Buried Treasures

Description

This was inspired by Eliot's lost Gogos, and other toys that people lost in the class. I wondered where all these lost toys went, and imagined that eventually, all plastic returns to the Earth (or ocean) somehow. I also imagined that there are different layers of dirt and detritus that stack on top of each other, and over time, each layer becomes part of a geology filled with plastic toys and other colorful artifacts. These layers begin to turn into mountains containing hoards of lost items beneath waiting to be found by archaeologists at a later date; lost, but not yet found.

Design Process

For this project, I knew I wanted to work with layers of imaginary plastic. I had to figure out how to seperate out the layers of circles and add random points within them for both the dirt clusters and the toys/treasures. There is a "sampling" stage that picks a random screen position and determines whether or not it is in the current layer; if it is not, it tries again until we get a hit. Each layer can get the top of the previous layer, and adds some p5 noise to the top of that, creating a narrow strip where the dirt and toys can be drawn.
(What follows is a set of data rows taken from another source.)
Calculated properties

* Ni3AgAl4 [P4/mmm]: LDA (remark: doubtful: it includes the strain energy of another functional's geometry) heat of formation -0.5 eV per atom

Computed values

Q: What does DLPNO-CCSD(T)/CBS//B3LYP-D4 plus ωB97M-V/SMD solvation with no outer waters give for the aqueous equilibrium [Au(H2O)2]⁺ + C3H4N2 ⇌ [Au(C3H4N2)(H2O)]⁺ + H2O (ligand, in any protonation state: pyrazole) (remark: the same calculation in ωB97M-V/SMD missed its lab check; the method's mean absolute error on like measurements is 9.5 log units)?
A: The lg K for complex formation at 25 °C is 12.2.

Q: What does HSE06 give for Er_Si in diamond cubic elemental silicon (μi = μi(pure element) for every species) (remark: not converged with the cell's size; the guest's 4f shell is frozen; not checked against measurements)?
A: The E_f(q = +1, EF = E_VBM) is 2.24 eV and the E_f(q = 0, EF = E_VBM) is 2.60 eV.

Task: estimate the HSE06 on r2SCAN geometries result for an O atom (neighbours Ga at 1.80 Å (which has 3 O), Zn at 1.94 Å (4 O), In at 2.17 Å (6 O); 2.84 Å from the defect) at an O vacancy (charge +1; the missing O was bonded to 3 Ga; nearest metals Ga at 1.8 Å, Ga at 1.8 Å, Ga at 2.4 Å, Ga at 3.3 Å and Zn at 3.4 Å) in a-In–Ga–Zn–O with cation ratio In:Ga:Zn = 1:2:1 (remark: a learned potential made the glass; this form is never the stable one in HSE06).
Answer: s-orbital spin population in the atom's PAW sphere 0.005 electrons and p-projected spin density integrated over the atomic PAW sphere 0.065 electrons

Task: estimate the RPBE ΔSCF on r2SCAN+rVV10 geometries result for an N atom (bonded to H and 2 C) of gaseous N,N'-diisopropyl-N'',N''-dimethylguanidine (Hguan) (free gas-phase molecule).
Answer: binding energy Eb of the nitrogen 1s level with respect to the vacuum level on a scale anchored to one measured peak 404.51 eV and ΔBE(N 1s) vs. gas-phase NH3 (reference N bonded to 3 H) -1.01 eV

First-principles data

At the r2SCAN+rVV10 shifted to the HSE06 gap level, trigonal NaLiPuBr<sub>6</sub> (space group P-31c, No. 163) shows a long-wavelength limit of the optical refractive index n<sub>∞</sub> of 1.94, a high-frequency dielectric constant ε<sub>∞</sub> of 3.77, a real part of the complex refractive index at 589 nm of 2.17, a Δn (long-wavelength limit) of 0.025, a birefringence at a wavelength of 589 nm of 0.179 and a threshold energy for direct absorption of 1 per micrometer of 2.12 eV.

This ends up amplifying the hills that form in the first few layers, and towards the end we get noise mountains (in a future iteration of this, maybe there will also be some process that can smooth out the noise somewhat). I also had three categories of colors; dirt colors, pollution colors, and toy colors, and attempted to balance the random chance of each occurring to not create overwhelming visual saturation. VS code has some wonderful color picker tools that makes selecting colors a bit easier, but I still think this part can use more work and careful attention. There is a lot of randomness going on in general in this sketch, and this is organized/managed by using a lot of object oriented programming (classes and inheritance) to contain different methods that are ultimately just for sampling layers to position and draw clusters of random circles layer by layer.

Reflection

In future incarnations, I would like to mess with the colors, noise patterns, and accumulation logic of the various layers. Maybe making the toys more explicit, or going outside of the bounds of the assignment by using images to make the lost items more explicit and interesting to look at (even if they remain tiny).